Any monoid $M$ gives a monad whose operations are all 1-ary, corresponding to multiplication by elements of $M$. The algebras of this monad are sets acted on by $M$. And this monad is commutative iff $M$ is commtutative!

But more interestingly, any ring $R$ gives a monad whose algebras are $R$-modules, and this monad is commutative iff $R$ is commutative!

Another example: the monad whose algebras are commutative monoids is a commutative monad.

Cool, huh? If you want to intimidate your colleagues, just casually say this as if it were obvious: “the commutative monoid monad is a commutative monad”. But don’t do this if you want a raise.

One cool fact is that for any commutative monad $T$ on $Set$ the category $T\mathrm{alg}$ is a symmetric monoidal closed category! So, there’s a way to tensor $T$-algebras, and also an internal hom: that is, if $A$ and $B$ are $T$-algebras, the set of $T$-algebra maps from $A$ to $B$, say $[A,B]$, is also a $T$-algebra.

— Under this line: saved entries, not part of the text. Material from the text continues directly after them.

Ba5Ta4O15's energy gap is around 3.9 eV.

What is the energy gap of pentatantalum trisilicide (Ta5Si3)? It has none, as it is a metal.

## CuI (γ)
Measured results
electron mass: 0.33 m_e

Task: give the experimental result for N2H5Cl (orthorhombic).
Answer: unit cell a = 12.491 Å, b = 21.854 Å, c = 4.41 Å

Q: What unit cell has been measured for ZrSn (orthorhombic)?
A: a = 7.448 Å, b = 5.834 Å, c = 5.167 Å.

Q: What unit cell has been measured for CsZnYSe3 (orthorhombic, 153 K)?
A: a = 4.141 Å, b = 15.815 Å, c = 10.928 Å.

Task: give the experimental result for Ga3La5 (I4/mcm, Cr5B3 type).
Answer: unit cell a = 8.066 Å, c = 14.733 Å

Q: What unit cell has been measured for CeCr2.8Al9.2 (I4/mmm, ThMn12 type)?
A: a = 9.11 Å, c = 5.28 Å.

Task: give the experimental result for Ti0.54O0.46 (Fm-3m, rock-salt, approximate value, 46 atom % oxygen).
Answer: unit cell a = 4.18 Å

Q: What unit cell has been measured for Cd0.66Mn2.34Fe(PO4)3 (alluaudite type)?
A: a = 12.157 Å, b = 12.623 Å, c = 6.431 Å.

Task: give the experimental result for ZnO (P63mc, wurtzite, 300 K).
Answer: unit cell a = 3.25 Å, c = 5.21 Å

Task: give the experimental result for RbCl (fcc, 300 K).
Answer: unit cell a = 6.581 Å

Q: What unit cell has been measured for Cu2(OH)3Cl (R-3m, paratacamite)?
A: a = 13.68 Å, c = 13.98 Å.

Q: What unit cell has been measured for Cs3Gd2(NH2)9 (P63/mmc)?
A: a = 7.153 Å, c = 17.93 Å.

Task: give the experimental result for RuSe2 (Pa-3, pyrite type).
Answer: unit cell a = 5.935 Å

Q: What unit cell has been measured for Sr4Ce6(SiO4)6(OH)2 (P63/m, apatite)?
A: a = 9.67 Å, c = 7.14 Å.

Task: give the experimental result for Ca0.7Al2.6Si9.4O1.2N14.8 (trigonal).
Answer: unit cell a = 7.851 Å, c = 5.708 Å

Q: What unit cell has been measured for LaTa7O19 (P-6c2)?
A: a = 6.236 Å, c = 19.995 Å.

Task: give the experimental result for AgGaGe4Se10 (orthorhombic γ-phase).
Answer: unit cell a = 12.36 Å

Puzzle 1. A grad student of mine assures me that if $S$ and $T$ are commutative monads on $Set$, then the composite $S T$ is a commutative monad too. I’m having trouble finding this fact. Is it really true? Is this for some distributive law or any distributive law? (It may work for some special distributive law.)

But I really want categorified analogues of these facts, if possible. When we look at 2-monad on $Cat$ there are various amounts of commutativity it could have. I think I’m interested in what Hyland and Power call a ‘symmetric pseudocommutative 2-monad’:

Here ‘pseudo’ means some commutativity condition holds only up to isomorphism, and ‘symmetric’ means this isomorphism is better than a mere braiding: it’s more like what you see in a symmetric monoidal category. The example to keep in mind is where $T$ is the 2-monad for symmetric monoidal categories (not necessarily strict). This is not commutative, but it is symmetric pseudocommutative.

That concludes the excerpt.